How can we get more and better LW contrarians?

I’m worried that LW doesn’t have enough good contrarians and skeptics, people who disagree with us or like to find fault in every idea they see, but do so in a way that is often right and can change our minds when they are. I fear that when contrarians/​skeptics join us but aren’t “good enough”, we tend to drive them away instead of improving them.

For example, I know a couple of people who occasionally had interesting ideas that were contrary to the local LW consensus, but were (or appeared to be) too confident in their ideas, both good and bad. Both people ended up being repeatedly downvoted and left our community a few months after they arrived. This must have happened more often than I have noticed (partly evidenced by the large number of comments/​posts now marked as written by [deleted], sometimes with whole threads written entirely by deleted accounts). I feel that this is a waste that we should try to prevent (or at least think about how we might). So here are some ideas:

  • Try to “fix” them by telling them that they are overconfident and give them hints about how to get LW to take their ideas seriously. Unfortunately, from their perspective such advice must appear to come from someone who is themselves overconfident and wrong, so they’re not likely to be very inclined to accept the advice.
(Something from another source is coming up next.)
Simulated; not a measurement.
{"formula": "Zr2Au", "space_group": "C2/m", "property": "relaxed structure and formation energy", "method": {"name": "r²SCAN", "program": "our DFT code", "known_error": "On alloys and other crystals with few anions or none in our tests, it missed measured formation enthalpies by 0.05 eV per atom and volumes by 1.5% on average. Its competing phases and elements may have used any of our builds. Put on one zero, their energies agreed within 0.13 meV per atom in nine of ten, but about one magnetic run in fifty ended in another state."}, "notes": ["A learned potential took the relaxation's first steps, and DFT finished it. No distortion of lower symmetry was looked for, except any that an order of spins or orbitals brings, so the crystal may be unstable against one.", "The values with spin–orbit coupling rest on a further run, with no atom moved. All the others leave it out. In our tests on six compounds, our DFT code and VASP differed by 0.01 eV per atom on average in the coupling's effect on the formation energy.", "The hull is built from a list of measured and predicted phases of these elements, in the same method. Most of those were relaxed by a learned potential and then loosely by DFT, which in a few left the potential's cell as it was.", "In our tests the cohesive energies of 22 transition metals missed by 0.4 eV per atom on average, and a compound carries its elements' errors in proportion.", "The states at the Fermi level are averaged over about 0.1 eV.", "A label such as Zr1 counts that element's sites, in the structure's order.", "The formation energy is relative to ω-Zr (lower in r²SCAN than its usual form) and fcc Au."], "structure": {"cell": {"a": 12.195, "b": 3.367, "c": 6.368, "beta": 104.87}, "sites": [["Zr", "4i", 0.0195, 0, 0.2588], ["Zr", "4i", 0.3225, 0, 0.3789], ["Au", "4i", 0.3385, 0, 0.9296]], "relaxed_in": "r²SCAN", "before_relaxation": {"source": "a calculated one from the Alexandria database", "space_group": "C2/m", "cell": {"a": 12.254, "b": 3.363, "c": 6.416, "beta": 105.03}, "sites": [["Zr", "4i", 0.0182, 0, 0.2594], ["Zr", "4i", 0.323, 0, 0.3817], ["Au", "4i", 0.3387, 0, 0.9302]]}}, "values": {"formation_energy_eV_per_atom": -0.373, "energy_above_hull_meV_per_atom": 78, "cohesive_energy_eV_per_atom": 5.31, "band_gap_eV": 0.0, "states_at_fermi_level_per_eV_per_atom": 0.76, "unenhanced_sommerfeld_coefficient_mJ_per_K2_per_mol_of_atoms": 1.78, "density_g_per_cm3": 9.97, "volume_Å3_per_atom": 21.06, "magnetic_order": "none", "formation_energy_with_spin_orbit_eV_per_atom": -0.395, "band_gap_with_spin_orbit_eV": 0.0, "states_at_fermi_level_with_spin_orbit_per_eV_per_atom": 0.76, "dimensions_of_bonding": 3, "is_polar": false, "nearest_neighbours_Å": {"Zr–Au": 2.89}, "neighbours": {"Zr1": "4 Au (2 at 2.89 and 2 at 3.12 Å) and 9 Zr at 3.10 to 3.57 Å", "Zr2": "4 Au (1 at 2.92, 2 at 2.93 and 1 at 3.46 Å) and 9 Zr at 3.10 to 3.57 Å", "Au": "8 Zr at 2.89 to 3.46 Å and 4 Au (2 at 3.05 and 2 at 3.37 Å)"}, "lowest_mixture_of_other_formulas": [{"formula": "Zr3Au", "space_group": "Pm-3n", "share_of_atoms": 0.667, "formation_energy_eV_per_atom": -0.375, "structure_is_from": "the Materials Project"}, {"formula": "ZrAu", "space_group": "P4/nmm", "share_of_atoms": 0.333, "formation_energy_eV_per_atom": -0.599, "structure_is_by_analogy": true}], "energy_above_that_mixture_meV_per_atom": 76}, "measured": ["Measured on Zr2Au (I4/mmm): volume 20.52 Å³/atom (diffraction)."], "notes_on_the_results": {"notes": ["The crystal lies 78 meV per atom above another structure of this formula, a measured one (COD 1510330) in space group I4/mmm. That structure has a formation energy of −0.452 eV per atom and 21.2 Å³ per atom, and is listed with 3 atoms in its primitive cell. On its own mesh of k-points, that structure's gap is zero in r²SCAN.", "No lower state came from starting with parallel or opposed spins."]}, "run_times": {"relaxation_and_ground_state": ["The learned potential PET-MAD, first guess at the structure, which DFT may not use (6 atoms): 14 s on 4 vCPUs (AMD EPYC).", "Our DFT code, r²SCAN single point, 11 runs (6 atoms): from 10 s (270 k-points, light settings) to 31 s (270 k-points, spin-polarised, light settings) on 4 vCPUs (Intel Xeon), summing to 3.8 min.", "Our DFT code, r²SCAN single point, 2 runs (12 atoms, 144 k-points, spin-polarised, light settings): 20 to 32 s each on 16 vCPUs (Intel Xeon).", "Our DFT code, r²SCAN relaxation (6 atoms, 288 k-points, 7 steps): 12 s on 16 vCPUs (Intel Xeon).", "Our DFT code, r²SCAN single point with band energies (6 atoms, 392 k-points, bands at 516 k-points): 17 s on 16 vCPUs (Intel Xeon).", "Our DFT code, r²SCAN single point with density of states (6 atoms, 196 k-points, 1,568-point k-mesh for the density of states): 15 s on 16 vCPUs (Intel Xeon).", "Our DFT code, r²SCAN+SOC single point with density of states (6 atoms, 196 k-points, 1,568-point k-mesh for the density of states): 57 s on 16 vCPUs (Intel Xeon).", "Together these used 57 vCPU-minutes."]}}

  • Create a separate section with different social norms, where people are not expected to maintain the “proper” level of confidence and niceness (on pain of being downvoted), and direct overconfident newcomers to it. Perhaps through no-holds-barred debate we can convince them that we’re not as crazy and wrong as they thought, and then give them the above-mentioned advice and move them to the main sections.

  • Give newcomers some sort of honeymoon period (marked by color-coding of their usernames or something like that), where we ignore their overconfidence and associated social transgressions (or just be extra nice and tolerant towards them), and take their ideas on their own merits. Maybe if they see us take their ideas seriously, that will cause them to reciprocate and take us more seriously when we point out that they may be wrong or overconfident.

I guess these ideas sounded better in my head than written down, but maybe they’ll inspire other people to think of better ones. And it might help a bit just to keep this issue in the back of one’s mind and occasionally think strategically about how to improve the person you’re arguing against, instead of only trying to win the particular argument at hand or downvoting them into leaving.
P.S., after writing most of the above, I saw this post:
OTOH, I don’t think group think is a big problem. Criticism by folks like Will Newsome, Vladimir Slepnev and especially Wei Dai is often upvoted. (I upvote almost every comment of Dai or Newsome if I don’t forget it. Dai makes always very good points and Newsome is often wrong but also hilariously funny or just brilliant and right.) Of course, folks like this Dymytry guy are often downvoted, but IMO with good reason.
To be clear, I don’t think “group think” is the problem. In other words, it’s not that we’re refusing to accept valid criticisms, but more like our group dynamics (and other factors) cause there to be fewer good contrarians in our community than is optimal. Of course what is optimal might be open to debate, but from my perspective, it can’t be right that my own criticisms are valued so highly (especially since I’ve been moving closer to the SingInst “inner circle” and my critical tendencies have been decreasing). In the spirit of making oneself redundant, I’d feel much better if my occasional voice of dissent is just considered one amongst many.